PG. 65: “Joseph had known Jona closely. Jona's two sons, Peter and Andrew, had grown up in their father's trade, fishing...”

PROOF? The author presents no biblical evidence that Jesus (or His earthly father) knew the family of these original disciples.


PG. 67: “Jesus was now beginning His ministry. He had finished His careful selection of a big group, numbering 120 in all, who were to be His disciples (students).”

PRESUMPTIVE. While Acts 1:15 says “about 120” were present when a successor to Judas Iscariot was chosen, I Corinthians 15:6 says the resurrected Christ was seen by “above 500 brethren at once...”! And this was after some disciples turned away from Him in John 6:66.


“Jesus showed He knew who Peter was: knew His father and family background, prior to this event [Matthew 4:17-20].”

STILL NO PROOF – as John 1:42, where Jesus changes “Simon Peter's” name, does not necessarily mean prior knowledge.


PGS. 69-70: “Mary seems to have a significant role in the [John 2 wedding] feast since she feels responsible enough to ask Jesus to perform a miracle.”

SPECULATIVE. This follows the events of John 1, which the mother of Jesus may have witnessed.
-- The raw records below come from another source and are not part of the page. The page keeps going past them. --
crystal; space group; system; theory; calculated band gap [eV]; experiment
rhombohedral As3 B7 P2 Sb2; R3m; -; HSE06; 0.96; -
orthorhombic Ga1 In3 Se4; Cmcm; -; HSE06; 0.94; -
monoclinic Be2 P3 Sb1 Si2; C2; -; PBEsol; 0.59; -
CsRb3AuICl2; Pm; -; CAM-B3LYP; 6.23; -
hexagonal C2 Si1 Zr1; P63mc; -; vdW-DF2; 0.99; -
cubic Cu1 Ga1 Mg1 Rh1; F-43m; on the lattice of MgRhPdGa; LDA; 0.00; -
monoclinic Al1 Ga1 N1 Sb1; Cc; -; DD-RSH-CAM; 0.76; -
monoclinic Cd1 Mg1 P2 Sb2 Si2; C2; -; HSE06; 1.25; -
rhombohedral Al4 As4 In1 N1; R3m; -; HISS; 0.00; -
PdSeO4; C2/c; -; DSH; 5.35; -
monoclinic Ba1 Ca1 O6 Sr1 Te1; Cm; -; PBEsol; 3.41; -
tetragonal Ir3 Ti4 V1; I4/mmm; -; BLYP; 0.00; -
orthorhombic Ge1 O4 Si1; Cmmm; -1% biaxial strain in the (001) plane; PBEsol+D3; 3.30; -
monoclinic Ca5 La4 Mg1; P2/m; -; HSE06; 0.00; -
rhombohedral Se3 Te1; R-3c; -; HSE06; 0.00; -
wurtzite boron monophosphide; -; -0.8% uniaxial strain along [11-20]; CAM-B3LYP; 4.67; unstrained BP (F-43m): band gap = 2.0 eV (298 K)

Calculated properties

With TASK, we obtain for an O vacancy near the interface of amorphous SiO2 on amorphous InGaZnO4 (2.2 Å into the amorphous InGaZnO4 from interface 2, at a site bonded to 1 Ga + 2 Zn) (remark: one site in one model; the glass itself may hold the carrier; the defect moves or rebonds away from this site; not converged with the cell's size; an unsure charge correction; a lower structure may be missing; the same calculation in HSE06 missed its lab check) a (+2/0) charge transition level above the VBM of amorphous InGaZnO₄ of 2.05 eV.
Calculations on N-decorated O vacancy near the interface of amorphous Al₂O₃ on amorphous InGaZnO₄ (0.4 angstroms inside the Al₂O₃ (amorphous) from interface 2) with HISS (remark: one site in one model; includes a wider rearrangement of the stack; the same calculation in HSE06 missed its lab check) yield a (+2/-1) charge transition level above the VBM of amorphous InGaZnO₄ of 2.59 eV.
Calculations on O vacancy in the vicinity of the a-InGaZnO₄/a-HfO₂ interface (mixed Ga/In/Zn coordination (2/1/1), 5.1 Å inside a-InGaZnO₄ from interface 1) with TASK (remark: one site in one model; a metastable level in HSE06; the same calculation in HSE06 missed its lab check) yield a (+1/0) charge transition level above the VBM of amorphous InGaZnO₄ of 1.45 eV.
Simulation summary

formula & symmetry & case & functional & remark & calculated electronic band gap [eV] & experiment \\
\hline
Al3BP4 & Cm & (010) facet, 7.4 Å thick film & PBE0@PBE & - & 3.03 & - \\
ε-gallium telluride & - & - & PBE+D3(BJ) & - & 0.21 & GaTe (C2/m): band gap 1.79 eV (roughly, extrapolated from 10 K, by photoreflectance, on a single crystal) \\
AlAs2Ga3N2 & Pm & - & PBE & - & 0.00 & - \\
WZ gallium arsenide & - & (11-20) facet, 12.0 Å thick film & PBE & - & 1.13 & bulk GaAs (zincblende, F-43m): band gap 1.43 eV \\
W2Se3Te & C2/m & - & PBE+D3(BJ) & - & 0.73 & - \\
Be2CCaS & P3m1 & (11-20) facet, 3.4 Å thick film & PBE & - & 1.11 & - \\
Ru2SSb2Te & P2_1 & (001) facet, 6.0 Å thick film & PBE & - & 0.00 & - \\
AlGaInN3 & P2_1 & - & HSE06@PBE & - & 2.86 & - \\
silicon (Si) & C2/m & (001) facet, 20.4 Å film with H-terminated surfaces & revPBE & - & 0.64 & bulk Si (Fd-3m): band gap 1.17 eV (0 K) \\
MgO2Zn & P3m1 & - & PBE+D3 & - & 1.80 & Mg0.5Zn0.5O (alloy): band gap 4.5 eV (film, metastable solid solution) \\
HfO8SiTiZr & I-4m2 & - & GW (G0W0 from PBE) & - & 5.87 & - \\
hafnium titanate (HfTiO4) & P2/c & (001) facet, 5.1 Å thick film & r2SCAN & - & 3.36 & HfTiO4 (orthorhombic, Pbcn): optical gap 3.42 eV (film, annealed, indirect allowed transition, XPS Hf:Ti 0.38:0.62, optical absorption) \\
Co3Fe4Ni3Pd2 & P321 & - & WC & - & 0.00 & - \\
LiBiHf2O6 & R3 & - & PBEsol & doubtful & 3.06 & - \\
hexagonal close-packed yttrium & - & (11-20) facet, 5.4 Å thick film & r2SCAN & - & 0.00 & bulk Y (α, P63/mmc): band gap 0 eV (a metal, no gap) \\
As4FeNi & R-3m & (11-20) facet, 4.1 Å thick film & RPBE & doubtful & 0.00 & - \\
AlN3Sc2 & C2/c & (010) facet, 9.3 Å thick film & PBEsol & - & 0.74 & - \\
Sb4SeTe5 & Cm & - & HSE06@PBE & - & 0.53 & - \\
C2PbSi & R3m & (11-20) facet, 3.4 Å thick film & PBEsol+D3(BJ) & - & 0.61 & - \\
In2O3 & Pbcn & (010) surface, 8.3 Å film & PBE0@PBE & - & 2.36 & bulk In2O3 (cubic bixbyite, Ia-3): band gap 2.7 eV (single crystal, photoemission) \\
Hf2CN & R-3m & (10-10) surface, 4.6 Å film & LDA & - & 0.00 & - \\
double perovskite strontium nickel tungstate & I4/m & (100) facet, 11.2 Å thick film & HSE06 & not the ground state & 2.88 & Sr2NiWO6 (I4/m): optical gap 3.17 eV (from a Tauc plot for direct transitions, at room temperature, by diffuse reflectance, on a powder) \\
halite (sodium chloride) & - & - & PBE0@PBE & - & 7.30 & band gap 8.5 eV (rock-salt, approximate) \\
hafnium disulfide (HfS2) & I-42d & (110) facet, 7.8 Å thick film & PBEsol & doubtful: the cells may differ in a second way, such as a distortion that only some of them made, so their differences needn't come from the stated change & 1.77 & bulk HfS2 (P-3m1): band gap 1.9 eV \\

Calculated properties

crystal & symmetry & functional & RPA formation energy minus that of the density functional [eV atom⁻¹] \\
\hline
Nb2GeC MAX phase & - & derived from our DFT code (r2SCAN) and from the RPA on formation and cohesion (on r2SCAN's orbitals) & -0.023 \\
orthorhombic NbGaGe & Fdd2 & derived from VASP (r2SCAN) and from the RPA on formation and cohesion (on r2SCAN's orbitals) & -0.028 \\
orthorhombic KBi2CuS4 & Cmc2_1 & derived from our DFT code (r2SCAN) and from the RPA on formation and cohesion (on r2SCAN's orbitals) & 0.006 \\
monoclinic Zr2TaTe6 & C2/m & derived from VASP (r2SCAN) and from the RPA on formation and cohesion (on r2SCAN's orbitals) & 0.052 \\
hexagonal Ti3C2S & P6_3/mmc & derived from our DFT code (r2SCAN) and from the RPA on formation and cohesion (on r2SCAN's orbitals) & 0.059 \\
orthorhombic Li2SiO3 & Cmc2_1 & derived from VASP (r2SCAN) and from the RPA on formation and cohesion (on r2SCAN's orbitals) & -0.055 \\
orthorhombic SrCu3Ga2 & Cmcm & derived from our DFT code (r2SCAN) and from the RPA on formation and cohesion (on r2SCAN's orbitals) & -0.002 \\
Bi6MoO12 & R-3 & derived from our DFT code (r2SCAN) and from the RPA on formation and cohesion (on r2SCAN's orbitals) & 0.026 \\
monoclinic ordered Ga0.75Al0.25N & Pm & derived from our DFT code (r2SCAN) and from the RPA on formation and cohesion (on r2SCAN's orbitals) & 0.01 \\
ScMg2Zn & F-43m & derived from VASP (r2SCAN) and from the RPA on formation and cohesion (on r2SCAN's orbitals) & 0.038 \\
cubic Ti3TaC4 & Pm-3m & derived from our DFT code (r2SCAN) and from the RPA on formation and cohesion (on r2SCAN's orbitals) & 0.044 \\
trigonal KNaSO4 & P3m1 & derived from our DFT code (r2SCAN) and from the RPA on formation and cohesion (on r2SCAN's orbitals) & -0.01 \\
hexagonal TlSc4S3 & P6_3/mmc & derived from our DFT code (r2SCAN) and from the RPA on formation and cohesion (on r2SCAN's orbitals) & 0.073 \\
wurtzite AlN & P63mc & derived from our DFT code (r2SCAN) and from the RPA on formation and cohesion (on r2SCAN's orbitals) & 0.02 \\
cubic Ti6PdGe & Pm-3 & derived from our DFT code (r2SCAN) and from the RPA on formation and cohesion (on r2SCAN's orbitals) & 0.032 \\
tetragonal YPt3Ge & P4mm & derived from our DFT code (r2SCAN) and from the RPA on formation and cohesion (on r2SCAN's orbitals) & 0.052 \\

First-principles data

MgZnSi$_2$O$_6$ (space group #23) / PBEsol / volume: 14.1 Å³ per atom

His disciples were at this feast (“invited”, 2:2 says in NIV). Could Mary have sensed an “idea” to hold a “coming-out moment” for her special Son?


PG. 71: “Jesus must have known the master of the feast and the young couple, one of whom may have been a member of His family.”

SPECULATIVE. The Bible leaves us to guess how the group was invited.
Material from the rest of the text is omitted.